## Passage for review
= Beginning of Section =

This invention is concerned with liquid heating systems, particularly those suitable for heating cleaning liquid in portable cleaning systems.
A variety of services are available today for inhouse cleaning of carpets and upholstery. These services utilize equipment for heating cleaning liquid which is conveyed under pressure to and sprayed onto the surface to be cleaned and then vacuum removed from the surface with the soil. This equipment, which often includes an internal combustion engine for driving the cleaning liquid and vacuum pumps, is usually mounted in a panel truck, or van, for ease of transport.
It has been suggested that instead of using a separate heater for heating the cleaning liquid that waste heat from the internal combustion engine be used for that purpose. U.S. Pat. No. 4,593,753, granted June 10, 1986 to P. J. McConnell for "EXHAUST GAS LIQUID HEATING SYSTEM FOR INTERNAL COMBUSTION ENGINES" discloses a system for heating water with exhaust gas heat. U.S. Pat. No. 4,109,340 granted Aug. 29, 1978 to L. E. Bates for "TRUCK MOUNTED CARPET CLEANING MACHINE" discloses a system in which the cleaning liquid is passed first through the cylinder block of a liquid cooled, internal combustion engine and then through a heat exchanger which also has engine exhaust gases passing therethrough. U.S. Pat. No. 4,284,127 granted Aug. 18, 1981 to D. S. Collier et al for "CARPET CLEANING SYSTEMS" discloses a similar system which directs the cleaning liquid through a first heat exchanger into which the liquid engine coolant also is directed. The preheated cleaning liquid then passes through a second heat exchanger where it extracts heat from the engine exhaust gases.

= End of Section =

## What the task requires
Using the passage on liquid heating systems, answer these questions briefly.
1. In what kind of vehicle is the cleaning equipment usually mounted?
2. On what date was U.S. Pat. No. 4,593,753 granted?
3. In the system disclosed by U.S. Pat. No. 4,284,127, from what does the preheated cleaning liquid extract heat in the second heat exchanger?

## Entries provided

= Beginning of Section =

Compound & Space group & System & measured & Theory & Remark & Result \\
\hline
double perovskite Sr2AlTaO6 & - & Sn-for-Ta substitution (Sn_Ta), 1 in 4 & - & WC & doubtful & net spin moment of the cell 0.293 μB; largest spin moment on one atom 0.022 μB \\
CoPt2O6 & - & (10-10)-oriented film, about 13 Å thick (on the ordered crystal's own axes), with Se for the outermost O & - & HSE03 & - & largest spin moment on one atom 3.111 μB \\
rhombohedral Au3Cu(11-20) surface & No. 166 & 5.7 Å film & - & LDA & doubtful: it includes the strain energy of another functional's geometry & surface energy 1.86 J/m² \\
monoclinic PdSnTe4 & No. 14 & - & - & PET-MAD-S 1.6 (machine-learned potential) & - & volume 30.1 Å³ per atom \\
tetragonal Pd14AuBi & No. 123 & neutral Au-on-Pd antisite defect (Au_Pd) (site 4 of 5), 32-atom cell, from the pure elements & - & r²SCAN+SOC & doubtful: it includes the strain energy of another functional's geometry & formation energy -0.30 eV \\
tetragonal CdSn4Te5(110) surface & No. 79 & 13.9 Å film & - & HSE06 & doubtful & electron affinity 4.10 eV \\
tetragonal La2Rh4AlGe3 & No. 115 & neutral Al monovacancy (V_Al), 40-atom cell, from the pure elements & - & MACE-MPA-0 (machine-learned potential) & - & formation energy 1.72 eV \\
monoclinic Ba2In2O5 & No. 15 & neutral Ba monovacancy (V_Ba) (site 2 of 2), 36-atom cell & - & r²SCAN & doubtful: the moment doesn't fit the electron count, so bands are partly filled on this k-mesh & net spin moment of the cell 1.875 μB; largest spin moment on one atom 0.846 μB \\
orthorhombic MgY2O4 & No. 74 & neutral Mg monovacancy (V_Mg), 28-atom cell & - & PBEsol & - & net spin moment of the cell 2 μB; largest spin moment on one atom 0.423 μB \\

= End of Section =

## Finished task
1. A panel truck, or van.
2. June 10, 1986.
3. The engine exhaust gases.